At the time people thought I had deliberately chosen a bad example of Matisse's work out of malice. This is quite untrue. I thought it was a key picture then and still do. Critics are always talking about this and that influence on Matisse's work. Well, the influence on Matisse when he painted this work was his children, who had just started to draw. Their naive drawings fascinated him and completely changed his style. Nobody realizes this, and yet it's one of the keys to Matisse.

Pablo Picasso

One of the books I'm reading now is Jonathan Fineberg's the Innocent Eye: Children's Art and the Modern Artist. It's got some great pictures and some illuminating new detail on how artists have learned from children, their own and others. Matisse, as mentioned above, was one. Fauvism, of which he was the grandaddy, had a lot to do with going color happy in a childlike way. And in the early 20th century Kandinsky and his then-girlfriend Gabriele Munter had a gallery where they actually exhibited children's paintings and drawings, alongside their own and their friends'. (This was before most people had refridgerators, as such.

2 comments:

susan said...

Picasso was often pleased to say that as a child he could paint like Raphael (and it's true) but that it took him years to learn to draw like a child. Not that his work was childlike since most children (unlike Picasso) don't have full hand/eye coordination or training. What they do have is boundless enthusiasm and the ability to delight in shapes and color.

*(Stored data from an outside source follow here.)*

formula	space group	case	measured	theory	remark	result
Co₄Mn₂SiGe	P4/mmm	-	-	GGA-PBEsol	-	unit cell dimension a 3.960 Å; c-axis lattice parameter 5.620 Å; theoretical density 8.410 g/cm^3; mean distance to the closest neighbouring atom 2.418 Å
BiTi₂	I4/mmm	8 GPa	-	r²SCAN	-	unit cell dimension a 3.968 Å; c-axis lattice parameter 14.40 Å; theoretical density 8.928 g/cm^3; mean distance to the closest neighbouring atom 2.797 Å; shortest Ti–X distance (X in the first shell) 2.792 Å; distance from Ti to its farthest first-shell neighbor 3.050 Å
GaIn₇As₄Sb₄	Pm	-	-	r²SCAN	-	unit cell dimension a 7.699 Å; lattice parameter b 4.438 Å; c-axis lattice parameter 14.76 Å; theoretical density 5.551 g/cm^3; mean distance to the closest neighbouring atom 2.670 Å; β angle of the conventional unit cell 100.1 °
Co₂Y₄Mg₃	P2/m	-0.75% [100] uniaxial strain	-	r²SCAN	-	unit cell dimension a 7.473 Å; lattice parameter b 3.698 Å; c-axis lattice parameter 8.264 Å; theoretical density 4.223 g/cm^3; mean distance to the closest neighbouring atom 2.757 Å; shortest Y–X distance (X in the first shell) 2.682 Å
Ge3Sn8C	P3m1	-3% biaxial strain in the (0001) plane	-	r²SCAN	-	unit cell dimension a 4.192 Å; c-axis lattice parameter 21.73 Å; theoretical density 5.921 g/cm^3; mean distance to the closest neighbouring atom 2.526 Å; shortest Sn–X distance (X in the first shell) 2.486 Å; distance from Sn to its farthest first-shell neighbor 2.830 Å
GeSi₅	C222	-	-	HSE	-	unit cell dimension a 5.468 Å; lattice parameter b 16.41 Å; c-axis lattice parameter 5.468 Å; theoretical density 2.884 g/cm^3; mean distance to the closest neighbouring atom 2.361 Å; shortest Ge–X distance (X in the first shell) 2.391 Å
FeNiSrF₇	C2	-	-	PBE+U	-	unit cell dimension a 10.79 Å; lattice parameter b 9.908 Å; c-axis lattice parameter 5.470 Å; β angle of the conventional unit cell 117.8 °
Ti7In4	R-3m	-0.5% uniaxial strain along [0001]	-	GGA-PBEsol	-	unit cell dimension a 5.650 Å; c-axis lattice parameter 22.14 Å; theoretical density 6.466 g/cm^3; mean distance to the closest neighbouring atom 2.775 Å; shortest Ti–X distance (X in the first shell) 2.659 Å; distance from Ti to its farthest first-shell neighbor 3.018 Å
Zn₂Cd₅S₆Se	R3m	-3% [0001] uniaxial strain	-	r²SCAN	-	unit cell dimension a 4.119 Å; c-axis lattice parameter 68.34 Å; theoretical density 4.782 g/cm^3; mean distance to the closest neighbouring atom 2.451 Å; shortest Zn–X distance (X in the first shell) 2.305 Å; distance from Zn to its farthest first-shell neighbor 2.484 Å
Al4CO4	Cmc21	+0.5% uniaxial strain along [100]	Al4CO4 (Cmc21): a = 5.76, b = 8.537, c = 9.121 Å (diffraction, on the paper's own axes)	HSE	-	unit cell dimension a 5.762 Å; lattice parameter b 8.534 Å; c-axis lattice parameter 9.082 Å; theoretical density 2.736 g/cm^3; mean distance to the closest neighbouring atom 1.801 Å; shortest C–X distance (X in the first shell) 1.901 Å
Fe₂RuSr₃O₉	P3̄m1	-	-	r²SCAN	-	unit cell dimension a 5.499 Å; c-axis lattice parameter 6.750 Å; theoretical density 5.821 g/cm^3; mean distance to the closest neighbouring atom 2.100 Å; shortest Sr–X distance (X in the first shell) 2.747 Å; distance from Sr to its farthest first-shell neighbor 2.763 Å
Nb₁₀Si₆C	P3̄1m	-	-	r²SCAN	-	unit cell dimension a 7.563 Å; c-axis lattice parameter 5.246 Å; theoretical density 7.090 g/cm^3; mean distance to the closest neighbouring atom 2.465 Å
TaZrSc₂N₄	P2/m	+2.25% [001] uniaxial strain	-	r²SCAN	-	unit cell dimension a 5.465 Å; lattice parameter b 3.148 Å; c-axis lattice parameter 5.647 Å; theoretical density 7.588 g/cm^3; mean distance to the closest neighbouring atom 2.236 Å; shortest N–X distance (X in the first shell) 2.219 Å
UAsS	I4/mmm	-	UAsS (PbFCl type, P4/nmm): density 9.326 g/cm³ (X-ray diffraction)	GGA-PBEsol	-	unit cell dimension a 3.820 Å; c-axis lattice parameter 15.67 Å; theoretical density 10.02 g/cm^3; mean distance to the closest neighbouring atom 2.714 Å
Sn₃RuY₃Ge₂	P6̄2m	+1.5% [11̄00] uniaxial strain	-	r²SCAN	-	unit cell dimension a 7.491 Å; c-axis lattice parameter 4.216 Å; theoretical density 7.174 g/cm^3; mean distance to the closest neighbouring atom 2.873 Å; shortest Y–X distance (X in the first shell) 3.027 Å; distance from Y to its farthest first-shell neighbor 3.423 Å
AlFe₂B₂ MAB phase	-	ferromagnetic alignment	AlFe2B2 (orthorhombic AlFe2B2 type, Cmmm): a = 2.926, b = 11.025, c = 2.871 Å (300 K, X-ray powder diffraction, on the paper's own axes)	GGA-PBEsol	-	unit cell dimension a 2.894 Å; lattice parameter b 11.00 Å; c-axis lattice parameter 2.793 Å; theoretical density 5.986 g/cm^3; mean distance to the closest neighbouring atom 1.996 Å
SnNi₆Ca₂C	R3̄m	-	-	r²SCAN	-	unit cell dimension a 5.345 Å; c-axis lattice parameter 18.19 Å; theoretical density 6.232 g/cm^3; mean distance to the closest neighbouring atom 2.147 Å; shortest C–X distance (X in the first shell) 1.883 Å; distance from C to its farthest first-shell neighbor 1.883 Å
sulfur	I4/mmm	3 GPa	S (rhombic α, Fddd) at ambient pressure: density 2.07 g/cm³ (293 K)	r2SCAN+D3(BJ)	-	unit cell dimension a 2.979 Å; c-axis lattice parameter 9.083 Å; theoretical density 2.641 g/cm^3; mean distance to the closest neighbouring atom 1.873 Å; shortest S–X distance (X in the first shell) 1.873 Å; distance from S to its farthest first-shell neighbor 1.873 Å
Al₂GaLa₂Ge	P6̄m2	-	-	r²SCAN	-	unit cell dimension a 4.316 Å; c-axis lattice parameter 8.951 Å; theoretical density 5.452 g/cm^3; mean distance to the closest neighbouring atom 2.777 Å
beta-tin monosulfide	Cmcm	+0.8% [010] uniaxial strain	unstrained SnS (herzenbergite, Pnma): density 5.2 g/cm³ (from X-ray cell)	r2SCAN+rVV10	-	unit cell dimension a 4.062 Å; lattice parameter b 11.65 Å; c-axis lattice parameter 4.065 Å; theoretical density 5.204 g/cm^3; mean distance to the closest neighbouring atom 2.578 Å; shortest Sn–X distance (X in the first shell) 2.578 Å
MnCuCo4Sn2	P4/mmm	+0.75% biaxial strain in the (001) plane	-	GGA-PBEsol	-	unit cell dimension a 3.946 Å; c-axis lattice parameter 13.12 Å; theoretical density 9.621 g/cm^3; mean distance to the closest neighbouring atom 2.552 Å; shortest Sn–X distance (X in the first shell) 2.552 Å; distance from Sn to its farthest first-shell neighbor 2.790 Å
Mg2Ga	P-62c	at 8 GPa	Mg2Ga (~C22, P-62c) at ambient pressure: a = 7.85, c = 6.94 Å	GGA-PBEsol	doubtful	unit cell dimension a 7.477 Å; c-axis lattice parameter 6.425 Å; shortest Ga–X distance (X in the first shell) 2.651 Å
Bi₃SbV₄O₁₆	P2	+1.6% isotropic strain within the (100) plane	-	r²SCAN	-	unit cell dimension a 4.958 Å; lattice parameter b 12.19 Å; c-axis lattice parameter 5.383 Å; theoretical density 6.167 g/cm^3; mean distance to the closest neighbouring atom 1.818 Å; shortest V–X distance (X in the first shell) 1.663 Å
C₅H₄N₂O₂	P2₁/m	3 GPa	C5H4N2O2 (P21/m): a = 6.008, b = 6.352, c = 7.483 Å (single crystal, 293 K, single-crystal X-ray diffraction, on the paper's own axes)	r2SCAN+D3(BJ)	-	unit cell dimension a 5.683 Å; lattice parameter b 5.595 Å; c-axis lattice parameter 7.334 Å; theoretical density 1.891 g/cm^3; mean distance to the closest neighbouring atom 1.155 Å; shortest O–X distance (X in the first shell) 1.060 Å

Personally, I'd love to share some space with a Kandinsky but his daughter's work would likely be relegated to the refrigerator door.

Ben said...

Picasso himself also, of course, comes in for treatment in this book. He also liked to observe his kids as they drew, and in fact set aside space in his sketchbook for things children did. There's a great painting of his daughter Maya with one of her dolls.

The fridge? Ah well, gotta start somewhere.